Anthony Caleshu’s extraordinary book, set in polar regions, appears at first glance to riff on two other poets, T.S. Eliot and W.S. Graham:  T.S. Eliot for those lines from ‘What the Thunder said’ in which the two walking ‘up the white road’ appear to have a ghostly third walking with them.  In Eliot’s notes for this section, he suggests that the lines were stimulated by one of the Antarctic expeditions, ‘(I forget which, but I think one of Shackleton’s)’. And Caleshu appears to not towards W.S. Graham’s ‘Malcolm Mooney’s Land’ in which ‘the printed snow’ is a metaphor for the struggle with language on the white page; elsewhere Graham talks about the ‘white threshold’.  Both Eliot and Graham populate this white landscape. And this is what Caleshu does in his ‘Victor Poems’.

Set in a polar landscape, a narrator seeks to speak for the protagonists in the action as they explore, inhabit, work through that landscape.  All they time they refer to/ defer to the mysterious ‘Victor’ who appears to be the presiding genius of the place.

In section 18 of the poems, sub-titled ‘Fata Morgana’, Victor appears to be just that, ‘One can circle the globe looking for a friend, but here you’ve been all along, donning a hat of come-hither hints and half-formed suggestions – a beacon for polar birds of supernatural agencies’

At another point, the narrator comments:

We’d try you Victor for treason if there weren’t an attractive young woman at your side.

Your friend, she says, is an allegory for a star, a life

                Choice for those of us who’ve lost our voice.

 

Thus Victor appears to be a catchall for aspiration and the need for worship.  Victor is a kind of contemporary deus absconditus who may or may not provide a panacea for all their problems.  But toward whom the narrators seem inescapably drawn.  Victor is both friend and enemy;  both fata morgana and trickster who’s leading these people across the void towards what they both do and do not want.

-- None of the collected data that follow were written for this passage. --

Computed values

We ran PET-OMat-S (machine-learned potential) on the (101) surface plane of Nb₄CrSi₃ in #140 (thickness t = 8.8 Å) and found that its surface energy γ is 2.26 J/m^2.
When a neutral Pt-on-Rh antisite in RhPtPdSn in Pmmm (32-atom cell) is calculated with HSE06 hybrid DFT, the DOS near E_F (about ±0.4 eV) is 0.576 states/eV per atom.
We ran r2SCAN meta-GGA on a (11-20) film of Co3Cu (about 7 Å thick ({110} on the underlying cubic axes), with Pd for the outermost Cu) and found that its DOS near E_F (about ±0.2 eV) is 0.758 states/eV per atom, its spin polarization near the Fermi level is -57.27 % and its max. atomic spin moment m_s is 2.094 Bohr magnetons.
When InBiO4 in Cmmm is calculated with DFT (PBEsol), the B_0 is 148 GPa.
We ran SCAN on a hydrogen atom occupying an oxygen lattice site (HO) (site 1 of 8) in MgAl₁₀O₁₆ in #160 (1 in every 16 substituted) and found that its cell spin magnetic moment is 1 Bohr magnetons and its max. atomic spin moment m_s is 0.215 Bohr magnetons.
When the (10-10) surface of Zr3Rh2NiGa3 in P-62m (18.5 Å film) is calculated with BEEF-vdW (remark: doubtful: it includes the strain energy of another functional's geometry), the surface energy γ is 1.93 J/m^2.
When a cadmium atom occupying a palladium lattice site (CdPd) (7-fold site) in Sr₃PtPd₈ in #12 (1 in every 24 substituted) is calculated with r2SCAN meta-GGA, the a is 9.493 Å, the unit cell dimension b is 5.487 Å, the c-axis length is 9.530 Å, the average of the 7 shortest interatomic distances from the doping site is 2.749 Å and the per-atom volume change ΔV/V_0 is 1.001 %.
We ran r2SCAN meta-GGA on the (010) surface plane of Mg₂AgInS₄ in #8 (thickness t = 10.1 Å) and found that its E_vac − E_VBM is 5.69 eV.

These lines give some flavour of the loping, jokey prose in which the ‘epic’ is couched.   On the one hand there is a very precise evocation of the polar landscape and the techniques for existence there:  ‘We sled the ice-foot, the belt of shore-fast, until the air is as crass as the water below.’ And detail from the natural world: ‘On a platter of ice:  the murre eggs of sea birds, low flying auklets, boiled and stored in seal oil, the dovekies fermented like very ripe brie’(24. We come on the back of snowmobiles) On the other, Caleshu is never afraid to stitch his tapestry with anachronisms of both place and time: ‘If we had a boom box, we’d blast some heavy rap from the safety of a widow’s walk, while you rise up from the powder to appear in front of us with a pea-shooter’ (29. Panegyric).

This is a lamentably late review for a text which reaches out in epic fashion, in a thoroughly unique way.  The Victor Poems is a splashy, capacious poem which bubbles along in a completely engaging and involving way. If I’ve invoked Eliot and Graham, it is only that Caleshu’s poem reaches out to them in both scope and ambition.  And are its 42 sections a nod towards Douglas Adams’ answer to the ultimate question of life, the universe and everything?